====== EXCERPT ======

Remediation Runbooks are implemented as SSM documents in the master account and shared with the member accounts. The lambda functions that back those SSM documents are invoked by the SSM service in the member account, and so each lambda function must include a permission like this:

aws lambda add-permission --function-name AutomationSecurityGroupConformance --statement-id "AllowExecutionFromAutomation" --action "lambda:InvokeFunction" --principal "arn:aws:iam::{MemberAccount}:role/role-compliance-ssm-automation"

You must replace {MemberAccount} with the member account ID.

Share the SSM Document with the member accounts

When extending this solution to multiple member accounts, you must share your SSM document with them. This can be accomplished a number of ways, and you may refer to this article for further detials.

https://docs.aws.amazon.com/systems-manager/latest/userguide/ssm-how-to-share.html

Deploy the conformance pack

Using the CLI or console, deploy conformance-pack.yml to the member accounts, or to the master account if you are only using a single account. Before deploying be sure to replace references in the YAML file labelled [[ Replace with AWS Master Account ]] with the actual account ID.

If you have multiple member accounts that are managed using AWS Orgs, you may deploy the conformance pack to the entire organization. For details, please refer to the link to the article linked at the top of the document.

======

### [ABOUT THIS EXERCISE]
Using the text on remediation runbooks and the conformance pack, give a short answer to each of the following.
1. In which account are the Remediation Runbooks implemented as SSM documents?
2. With what must {MemberAccount} be replaced?
3. Which file is to be deployed using the CLI or console?

====== INFORMATION SUPPLIED ======

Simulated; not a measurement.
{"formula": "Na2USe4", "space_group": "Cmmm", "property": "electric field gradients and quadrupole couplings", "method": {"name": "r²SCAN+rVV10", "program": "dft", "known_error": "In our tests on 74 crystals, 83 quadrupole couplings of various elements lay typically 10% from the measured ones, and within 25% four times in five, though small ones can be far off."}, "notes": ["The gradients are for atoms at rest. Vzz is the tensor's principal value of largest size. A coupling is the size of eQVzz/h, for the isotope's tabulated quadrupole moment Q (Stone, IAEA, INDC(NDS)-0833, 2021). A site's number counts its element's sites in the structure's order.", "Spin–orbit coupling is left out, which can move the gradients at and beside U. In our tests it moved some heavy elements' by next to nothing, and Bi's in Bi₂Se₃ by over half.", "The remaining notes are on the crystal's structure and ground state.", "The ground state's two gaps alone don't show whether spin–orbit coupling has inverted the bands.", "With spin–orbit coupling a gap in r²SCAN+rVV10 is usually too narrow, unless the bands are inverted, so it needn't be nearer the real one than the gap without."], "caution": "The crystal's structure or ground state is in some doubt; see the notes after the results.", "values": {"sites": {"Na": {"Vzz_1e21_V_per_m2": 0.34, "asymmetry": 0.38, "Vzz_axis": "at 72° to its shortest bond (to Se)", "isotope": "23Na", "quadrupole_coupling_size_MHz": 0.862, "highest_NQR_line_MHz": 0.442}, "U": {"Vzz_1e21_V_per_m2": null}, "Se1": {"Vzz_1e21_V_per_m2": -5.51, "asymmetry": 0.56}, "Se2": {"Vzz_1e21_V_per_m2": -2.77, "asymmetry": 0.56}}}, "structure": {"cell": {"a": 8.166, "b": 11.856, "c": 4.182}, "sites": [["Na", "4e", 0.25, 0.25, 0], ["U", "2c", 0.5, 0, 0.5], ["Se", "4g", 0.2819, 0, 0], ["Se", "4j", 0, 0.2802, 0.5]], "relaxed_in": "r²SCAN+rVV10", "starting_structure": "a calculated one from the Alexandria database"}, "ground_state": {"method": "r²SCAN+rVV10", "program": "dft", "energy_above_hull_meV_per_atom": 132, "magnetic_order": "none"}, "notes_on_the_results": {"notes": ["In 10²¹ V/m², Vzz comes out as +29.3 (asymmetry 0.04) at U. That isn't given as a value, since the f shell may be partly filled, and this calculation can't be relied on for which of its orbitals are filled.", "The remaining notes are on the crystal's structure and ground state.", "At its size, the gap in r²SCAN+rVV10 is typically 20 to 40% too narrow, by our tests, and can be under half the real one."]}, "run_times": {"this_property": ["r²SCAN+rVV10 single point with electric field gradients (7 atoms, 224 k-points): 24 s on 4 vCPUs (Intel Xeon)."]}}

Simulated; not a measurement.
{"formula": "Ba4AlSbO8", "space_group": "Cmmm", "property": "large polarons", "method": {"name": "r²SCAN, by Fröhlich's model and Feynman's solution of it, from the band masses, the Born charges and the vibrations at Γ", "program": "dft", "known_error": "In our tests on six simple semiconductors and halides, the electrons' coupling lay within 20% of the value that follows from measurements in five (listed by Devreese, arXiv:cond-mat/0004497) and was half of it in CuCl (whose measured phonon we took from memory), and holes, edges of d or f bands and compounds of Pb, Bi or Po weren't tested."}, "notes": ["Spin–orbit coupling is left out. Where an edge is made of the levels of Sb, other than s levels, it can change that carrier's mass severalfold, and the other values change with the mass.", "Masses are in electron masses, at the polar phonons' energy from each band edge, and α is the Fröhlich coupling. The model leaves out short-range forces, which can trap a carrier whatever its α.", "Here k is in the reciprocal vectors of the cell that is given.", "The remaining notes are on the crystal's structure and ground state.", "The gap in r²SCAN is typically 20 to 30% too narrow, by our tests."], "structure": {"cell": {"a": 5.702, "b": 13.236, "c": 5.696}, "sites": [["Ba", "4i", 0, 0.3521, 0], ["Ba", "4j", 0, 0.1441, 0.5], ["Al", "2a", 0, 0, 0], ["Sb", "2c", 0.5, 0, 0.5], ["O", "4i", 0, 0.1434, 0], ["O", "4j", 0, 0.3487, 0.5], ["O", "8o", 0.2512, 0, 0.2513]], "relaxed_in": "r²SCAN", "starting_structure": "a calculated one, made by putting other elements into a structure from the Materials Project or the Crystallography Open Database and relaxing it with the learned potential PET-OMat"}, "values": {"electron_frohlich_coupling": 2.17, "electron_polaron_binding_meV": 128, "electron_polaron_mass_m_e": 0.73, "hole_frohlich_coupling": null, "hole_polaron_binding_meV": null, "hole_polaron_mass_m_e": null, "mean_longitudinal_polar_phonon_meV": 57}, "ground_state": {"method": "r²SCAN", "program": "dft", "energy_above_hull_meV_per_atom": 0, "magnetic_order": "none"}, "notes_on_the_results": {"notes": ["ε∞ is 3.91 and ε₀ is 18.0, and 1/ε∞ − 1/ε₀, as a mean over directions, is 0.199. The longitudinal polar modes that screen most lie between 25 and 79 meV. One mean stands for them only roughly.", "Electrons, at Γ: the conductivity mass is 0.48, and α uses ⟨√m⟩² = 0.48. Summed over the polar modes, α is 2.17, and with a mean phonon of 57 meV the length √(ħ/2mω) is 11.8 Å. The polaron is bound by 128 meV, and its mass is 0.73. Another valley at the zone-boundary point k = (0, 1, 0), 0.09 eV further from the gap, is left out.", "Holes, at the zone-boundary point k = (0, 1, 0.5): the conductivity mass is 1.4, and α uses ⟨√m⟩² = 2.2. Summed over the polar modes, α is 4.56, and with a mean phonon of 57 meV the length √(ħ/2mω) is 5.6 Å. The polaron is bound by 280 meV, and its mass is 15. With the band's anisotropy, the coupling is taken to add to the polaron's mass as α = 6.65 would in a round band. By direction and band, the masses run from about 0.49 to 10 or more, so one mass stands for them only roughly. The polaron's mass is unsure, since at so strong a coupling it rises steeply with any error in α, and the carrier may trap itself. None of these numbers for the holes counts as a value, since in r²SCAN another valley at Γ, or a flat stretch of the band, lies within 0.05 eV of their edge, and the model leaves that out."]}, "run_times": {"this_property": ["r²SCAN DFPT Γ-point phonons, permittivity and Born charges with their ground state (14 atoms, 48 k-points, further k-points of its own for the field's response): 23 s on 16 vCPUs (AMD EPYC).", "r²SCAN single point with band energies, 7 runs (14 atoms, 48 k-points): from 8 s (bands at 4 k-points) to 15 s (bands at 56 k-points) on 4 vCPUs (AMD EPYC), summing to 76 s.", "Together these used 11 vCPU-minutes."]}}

======

### [WRITTEN REPLY]
1. The master account.
2. The member account ID.
3. conformance-pack.yml.